- Problem requirements: Return only those lines of the listing that hold the word "hexagonal".

- Exercise data:
Calculated properties

We ran PBEsol on AgAlY (11-20) (P-6m2, hexagonal) (6.9 Å thick film) (remark: doubtful: the cells may differ in a second way, such as a distortion that only some of them made, so their differences needn't come from the stated change) and found that its D(E) averaged from about 0.2 eV below to about 0.2 eV above EF is 0.888 states/eV per atom.
When the (0001) surface of Ga3Bi (P63/mmc) (6.9 Å film) is calculated with r²SCAN (remark: doubtful), the D(E) averaged from about 0.2 eV below to about 0.2 eV above EF is 0.348 states/eV per atom.
When AgRuTi4 (110) (P4/mmm, tetragonal) (6.4 Å thick film) is calculated with r²SCAN+D3(BJ)-ATM, the D(E) averaged from about 0.2 eV below to about 0.2 eV above EF is 1.226 states/eV per atom.
We ran r²SCAN on the (111) surface of PuGe3 (Pm-3m) (9.7 Å film) (remark: not the ground state; doubtful) and found that its D(E) averaged from about 0.2 eV below to about 0.2 eV above EF is 0.922 states/eV per atom.
We ran HSE06 on Ru2V5 (C2/m, monoclinic) and found that its D(E) averaged from about 0.2 eV below to about 0.2 eV above EF is 0.449 states/eV per atom.
We ran rVV10 on a sheet of SSe3SnTa (Pm, monoclinic) (4 monolayers) and found that its D(E) averaged from about 0.2 eV below to about 0.2 eV above EF is 0.383 states/eV per atom.
We ran HSE06 on Ni2RhTe6 (11-20) (P-31m, trigonal) (10.1 Å thick film) and found that its D(E) averaged from about 0.2 eV below to about 0.2 eV above EF is 0.303 states/eV per atom.
We ran BEEF-vdW on AuCa6Zn5 (100) (Cmmm, orthorhombic) (7.7 Å thick film) and found that its D(E) averaged from about 0.2 eV below to about 0.2 eV above EF is 0.916 states/eV per atom.
We ran vdW-DF2 on the (010) surface of Sc3AsSe2 (C2/m) (11.5 Å film) and found that its D(E) averaged from about 0.2 eV below to about 0.2 eV above EF is 0.733 states/eV per atom.
When the (010) surface of Pd3NiZn2 (Cmmm) (12.7 Å film) is calculated with PBEsol, the D(E) averaged from about 0.2 eV below to about 0.2 eV above EF is 0.768 states/eV per atom, the spin polarisation of the electronic states near the Fermi level is -47.94 % and the largest on-site spin moment is 0.405 μ_B.
We ran rVV10+SOC on CoMnSe2 (P-4m2, tetragonal) (remark: doubtful) and found that its D(E) averaged from about 0.2 eV below to about 0.2 eV above EF is 0.994 states/eV per atom, its largest on-site spin moment is 2.615 μ_B and its maximum absolute local orbital moment is 0.084 μ_B.
When Mo2Ta3W4 (0001) (P-3m1, trigonal) (16.5 Å thick film) is calculated with SCAN+rVV10, the D(E) averaged from about 0.2 eV below to about 0.2 eV above EF is 0.644 states/eV per atom.
When the (11-20) surface of Mg4IrPtAl2 (P-6m2) (10.8 Å film) is calculated with PBEsol, the D(E) averaged from about 0.2 eV below to about 0.2 eV above EF is 0.550 states/eV per atom.
When CaMg6Y2 (P6/mmm) is calculated with r²SCAN-L, the D(E) averaged from about 0.2 eV below to about 0.2 eV above EF is 0.909 states/eV per atom.
We ran PBEsol on a (11-20) film of CsPtF6 (about 8 Å thick (on the ordered crystal's own axes), with Cl for the outermost F) and found that its D(E) averaged from about 0.2 eV below to about 0.2 eV above EF is 0.742 states/eV per atom.
We ran HSE06 on IrNi4 (I4/m, tetragonal) and found that its D(E) averaged from about 0.2 eV below to about 0.2 eV above EF is 0.412 states/eV per atom, its spin polarisation of the electronic states near the Fermi level is -42.95 % and its largest on-site spin moment is 0.954 μ_B.
When Pd5Au2Sb (I4/mmm) is calculated with r²SCAN, the D(E) averaged from about 0.2 eV below to about 0.2 eV above EF is 0.402 states/eV per atom.
When the (110) surface of MgGa5 (C2/m) (14.7 Å film) is calculated with BEEF-vdW, the D(E) averaged from about 0.2 eV below to about 0.2 eV above EF is 0.381 states/eV per atom.
When the (101) surface of BaIr2B2 (I4/mmm) (7.4 Å film) is calculated with HSE06, the D(E) averaged from about 0.2 eV below to about 0.2 eV above EF is 0.246 states/eV per atom.
We ran HSE06 on the (11-20) surface of Mg6Y2Zr (P6/mmm) (8.9 Å film) and found that its D(E) averaged from about 0.2 eV below to about 0.2 eV above EF is 0.970 states/eV per atom.
We ran r²SCAN on GeRu5Ti4 (110) (P4/mmm, tetragonal) (8.6 Å thick film) (remark: doubtful) and found that its D(E) averaged from about 0.2 eV below to about 0.2 eV above EF is 0.533 states/eV per atom.
We ran PBEsol on the (110) surface of WRhPt (I4mm) (9.7 Å film) and found that its D(E) averaged from about 0.2 eV below to about 0.2 eV above EF is 1.022 states/eV per atom.
We ran AM05 on AuCo2Cu3Sn6 (11-20) (P312, trigonal) (3.5 Å thick film) and found that its D(E) averaged from about 0.2 eV below to about 0.2 eV above EF is 0.893 states/eV per atom.
When NbV2 (10-10) (P63/mmc, hexagonal) (8.7 Å thick film) is calculated with PBEsol, the D(E) averaged from about 0.2 eV below to about 0.2 eV above EF is 1.225 states/eV per atom.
Computed values

compound, system, method, remark, result
gas-phase DEA reaction OsOCl + e⁻ → OsO⁻ + Cl, -, ωB97M-V//ωB97X-D3(BJ), not checked against measurements, 0 K thermochemical threshold energy 2.56 eV
clean Ru(0001) surface versus an a-HfO2 surface with 6.7 OH groups per nm², "initial uptake of tricarbonyl(trimethylenemethane)ruthenium after the inhibitor acetic acid (100 Pa; a layer with a one-molecule gap in each cell wherever it stays), 10 Pa precursor partial pressure", transition-state theory on r²SCAN+rVV10 (no better than guessing on published processes), "this method missed its lab check on sticking probabilities; first steps on ideal surfaces, not a film's selectivity; one patch of a glass that a learned potential made; the limits are for a further step that takes 1 s or no time; this approach missed its lab check on selectivity; uptake on HfO2 may be too high; uptake on Ru(0001) is rough", "lower limit of log_10[R_uptake(Ru(0001))/R_uptake(HfO2)] at 150 °C -5.1; lower limit of log_10[R_uptake(Ru(0001))/R_uptake(HfO2)] at 250 °C -4.0; lower limit of log_10[R_uptake(Ru(0001))/R_uptake(HfO2)] at 350 °C -3.3; upper limit of the common logarithm of the uptake rate on Ru(0001) divided by that on HfO2, 150 °C -2.3; upper limit of the common logarithm of the uptake rate on Ru(0001) divided by that on HfO2, 250 °C -2.0; upper limit of the common logarithm of the uptake rate on Ru(0001) divided by that on HfO2, 350 °C -1.8"
melt-quenched amorphous InGaZnO4 (quench rate 270 K/ps), "Ga atom (bonded to 4 O; 3.50 Å from the defect) at interstitial H (charge -1; as a hydroxyl; nearest metals Zn at 2.4 Å, Zn at 2.5 Å, Ga at 2.5 Å, Zn at 2.9 Å and Zn at 3.1 Å)", r2SCAN, "not checked against measurements; a learned potential made the glass; metals trap two of the electrons, and in HSE06 such forms are almost never as stable as charge +1; without the cell's charged background, about 0.2 eV higher per unit of positive charge; with the core hole its sign may differ", initial-state Ga 1s core-level binding energy shift relative to the Ga average in the defect-free film -0.02 eV; change in the atom's initial-state Ga 1s binding energy on introducing the defect 0.17 eV
monoclinic ZrO2(-111) hydroxylated to 4.5 bridged OH groups/nm², "C atom (bonded to 2 H, C and S) of intact adsorbed EtSH, adsorbed at an areal density of 0.75/nm²", PBEsol ΔSCF on r²SCAN+rVV10 geometries, "its lab check passed, but had no case like this; at best metastable, as a reacted form is lower", "EB(C 1s) (adsorbate-free surface E_vac = 0, calibrated to one experimental line) 290.38 eV"
"H adsorbed on clean Si(100)-p(2×2) with tilted dimers, 5.1 atoms/nm²", surface area of 1.18 nm² per cell, r²SCAN+rVV10, this method missed its lab check on level shifts, "shift of the vacuum level from the unmodified surface, relative to the potential deep in the slab -0.31 eV"
clean (110) surface of RuAl, "C atom (bonded to 2 H, C and Al, and to Ru of the surface; C-C 1.53 Å, C-Al 2.20 Å, C-surface Ru 2.32 Å) of intact adsorbed AlEt3, adsorbed at an areal density of 1.00/nm²", r²SCAN ΔSCF on r²SCAN+rVV10 geometries, "its lab check passed, but had no case like this", "binding energy of the C 1s photoemission line (zero at the Fermi level, calibrated using one measured line) 284.06 eV"
non-crystalline In-Zn oxide of metal composition In:Zn = 2:1, "In atom (bonded to 5 O at 2.09 to 2.24 Å), pristine structure from quench run 2", r2SCAN, "such values missed their lab check, which had only other elements; a learned potential made the glass; the sign means little, as η is near 1", ¹¹⁵In NQCC (C_Q) -86 MHz; asymmetry parameter of the nuclear quadrupole interaction 0.98
amorphous Ga2O3, "Ga atom (bonded to 4 O; 3.48 Å from the defect) at interstitial H (charge -1; as H on metal; nearest metals Ga at 1.6 Å, Ga at 1.7 Å, Ga at 2.5 Å, Ga at 2.6 Å and Ga at 3.2 Å)", r2SCAN, "not checked against measurements; a learned potential made the glass; usually not the lowest form at this charge; without the cell's charged background, about 0.2 eV higher per unit of positive charge; with the core hole its sign may differ", initial-state Ga 1s core-level binding energy shift relative to the Ga average in the defect-free film 0.28 eV; change in the atom's initial-state Ga 1s binding energy on introducing the defect -0.30 eV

Simulation summary

Formula; Symmetry; Case; expt.; Functional; Remark; Result
KAgPtF6; P312; biaxial ε∥ = +2%, (0001) plane; -; r²SCAN; -; "lattice constant a 6.130 Å; lattice constant c 4.822 Å; density 4.826 g/cm³; mean distance to the nearest neighbour 2.094 Å; shortest distance from K to its first shell of neighbours 2.663 Å; longest distance from K to its first shell of neighbours 2.663 Å"
SnH4; C2/c; -; a = 8.874, b = 4.547, c = 8.757 Å (5 K, neutron powder diffraction, on the paper's own axes); rev-vdW-DF2; -; "lattice constant a 8.885 Å; lattice constant b 4.533 Å; lattice constant c 8.796 Å; density 2.651 g/cm³; mean distance to the nearest neighbour 1.720 Å; β of the conventional cell 119.8 °"
In2SnGeGa2Se6; Amm2; biaxial ε∥ = +2.25%, (001) plane; -; r²SCAN; -; "lattice constant a 5.822 Å; lattice constant b 5.814 Å; lattice constant c 17.17 Å; density 5.910 g/cm³; mean distance to the nearest neighbour 2.778 Å; shortest distance from In to its first shell of neighbours 2.825 Å"
WC-type NbN; P-6m2; -; "a = 2.95, c = 2.772 Å (WC type, N-deficient, NbN0.80-NbN0.90); NbN (fcc, Fm-3m): density = 8.4 g/cm³ (298 K)"; r²SCAN; -; "lattice constant a 2.953 Å; lattice constant c 2.876 Å; density 8.174 g/cm³; mean distance to the nearest neighbour 2.230 Å; shortest distance from N to its first shell of neighbours 2.230 Å; longest distance from N to its first shell of neighbours 2.230 Å"
NbVNi6; P-6m2; -; -; PBEsol; -; "lattice constant a 5.006 Å; lattice constant c 4.185 Å; density 9.069 g/cm³; mean distance to the nearest neighbour 2.474 Å"
C10H6O6; C2/c; at 3 GPa; C10H6O6 (C2/c): a = 13.226, b = 6.747, c = 10.358 Å (296 K, X-ray diffraction, on the paper's own axes); HSE06+D3; -; "lattice constant a 12.41 Å; lattice constant b 6.379 Å; lattice constant c 9.853 Å; density 1.909 g/cm³; mean distance to the nearest neighbour 1.169 Å; shortest distance from H to its first shell of neighbours 1.014 Å"
PbHgTe2; C2/m; biaxial ε∥ = -0.8%, (010) plane; -; r²SCAN; -; "lattice constant a 7.601 Å; lattice constant b 13.74 Å; lattice constant c 7.611 Å; density 8.737 g/cm³; mean distance to the nearest neighbour 3.020 Å; shortest distance from Te to its first shell of neighbours 2.962 Å"
SiNH6F; R3m; -; -; HSE06+D3; -; "lattice constant a 4.542 Å; density 1.212 g/cm³; mean distance to the nearest neighbour 1.301 Å; longest distance from H to its first shell of neighbours 1.468 Å"
KPtO6I; P312; -; -; PBEsol; doubtful; "lattice constant a 5.195 Å; mean distance to the nearest neighbour 2.026 Å"
MgPb3S3Se; R3m; -; -; r²SCAN; -; "lattice constant a 4.104 Å; lattice constant c 41.12 Å; density 6.818 g/cm³; mean distance to the nearest neighbour 2.886 Å; shortest distance from S to its first shell of neighbours 2.728 Å; longest distance from S to its first shell of neighbours 2.994 Å"
Cu6Sn; R-3m; -; -; r²SCAN; -; "lattice constant a 4.162 Å; lattice constant c 18.22 Å; density 9.113 g/cm³; mean distance to the nearest neighbour 2.461 Å"
A15 Nb3Au; -; biaxial ε∥ = -1.5%, (111) plane; unstrained Nb3Au (A15, Pm-3n): a = 5.21 Å; r²SCAN; -; "lattice constant a 5.199 Å; density 11.25 g/cm³; mean distance to the nearest neighbour 2.673 Å; shortest distance from Nb to its first shell of neighbours 2.600 Å; longest distance from Nb to its first shell of neighbours 3.261 Å; strain normal to the (111) plane 2.071 %"
Ba2N; R-3m; -; a = 4.029, c = 22.425 Å (293 K); rev-vdW-DF2; -; "lattice constant a 3.963 Å; lattice constant c 22.39 Å; density 4.722 g/cm³; mean distance to the nearest neighbour 2.732 Å"
Y2Pt; Pnma; -; -; r²SCAN; -; "lattice constant a 7.153 Å; lattice constant b 4.790 Å; lattice constant c 8.821 Å; density 8.194 g/cm³; mean distance to the nearest neighbour 2.838 Å"
ZrAuIn; F-43m; -; -; r²SCAN; -; "lattice constant a 6.470 Å; density 9.884 g/cm³; mean distance to the nearest neighbour 2.802 Å"
C10H12N2O4; P-1; -; a = 4.954, b = 6.419, c = 8.418 Å (single crystal, 294 K, single-crystal X-ray diffraction, on the paper's own axes); HSE06+D3; -; "lattice constant a 4.898 Å; lattice constant b 6.295 Å; lattice constant c 8.137 Å; density 1.526 g/cm³; mean distance to the nearest neighbour 1.132 Å"
Co2Cu4Al; C2/m; biaxial ε∥ = -1%, (001) plane; -; PBEsol; -; "lattice constant a 10.39 Å; lattice constant b 2.563 Å; lattice constant c 6.227 Å; density 8.460 g/cm³; mean distance to the nearest neighbour 2.428 Å; shortest distance from Co to its first shell of neighbours 2.369 Å"
Ge6Se5Te; C2/m; -1.5% strain applied along the [100] axis; -; r²SCAN; -; "lattice constant a 13.10 Å; lattice constant b 4.055 Å; lattice constant c 11.54 Å; density 5.687 g/cm³; mean distance to the nearest neighbour 2.658 Å; shortest distance from Se to its first shell of neighbours 2.561 Å"
In2AlGaSe4; P1; +0.8% biaxial strain in the (010) plane; -; PBEsol; -; "lattice constant a 6.216 Å; lattice constant b 6.277 Å; lattice constant c 6.897 Å; density 5.118 g/cm³; mean distance to the nearest neighbour 2.573 Å; shortest distance from Al to its first shell of neighbours 2.409 Å"
C12H8N2Te4; P-1; biaxial ε∥ = +2%, (001) plane; -; r2SCAN+D3(BJ); -; "lattice constant a 3.531 Å; lattice constant b 9.551 Å; lattice constant c 10.43 Å; density 3.333 g/cm³; mean distance to the nearest neighbour 1.344 Å; shortest distance from Te to its first shell of neighbours 1.702 Å"
C14H14Cl2N2O4Pt; C2/c; at 4.5 GPa; C14H14Cl2N2O4Pt (C2/c): a = 13.056, b = 8.203, c = 15.312 Å (single crystal, 150 K, single-crystal X-ray diffraction, on the paper's own axes); HSE06+D3; -; "lattice constant a 12.92 Å; lattice constant b 7.916 Å; lattice constant c 13.12 Å; density 2.689 g/cm³; mean distance to the nearest neighbour 1.227 Å; shortest distance from N to its first shell of neighbours 1.336 Å"
Hf2Zn3Al3; Pmmm; -; -; r²SCAN; -; "lattice constant a 4.021 Å; lattice constant b 4.031 Å; lattice constant c 7.994 Å; density 8.126 g/cm³; mean distance to the nearest neighbour 2.826 Å; shortest distance from Al to its first shell of neighbours 2.827 Å"
Ti3Si4C7; R3m; -; -; r²SCAN; -; "lattice constant a 3.165 Å; lattice constant c 55.66 Å; density 3.507 g/cm³; mean distance to the nearest neighbour 1.927 Å"
W4Se5Te3; P3m1; -; -; r2SCAN+D3(BJ); -; "lattice constant a 3.385 Å; lattice constant c 26.95 Å; density 9.396 g/cm³; mean distance to the nearest neighbour 2.583 Å"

- Result of this task:
We ran PBEsol on AgAlY (11-20) (P-6m2, hexagonal) (6.9 Å thick film) (remark: doubtful: the cells may differ in a second way, such as a distortion that only some of them made, so their differences needn't come from the stated change) and found that its D(E) averaged from about 0.2 eV below to about 0.2 eV above EF is 0.888 states/eV per atom.
When NbV2 (10-10) (P63/mmc, hexagonal) (8.7 Å thick film) is calculated with PBEsol, the D(E) averaged from about 0.2 eV below to about 0.2 eV above EF is 1.225 states/eV per atom.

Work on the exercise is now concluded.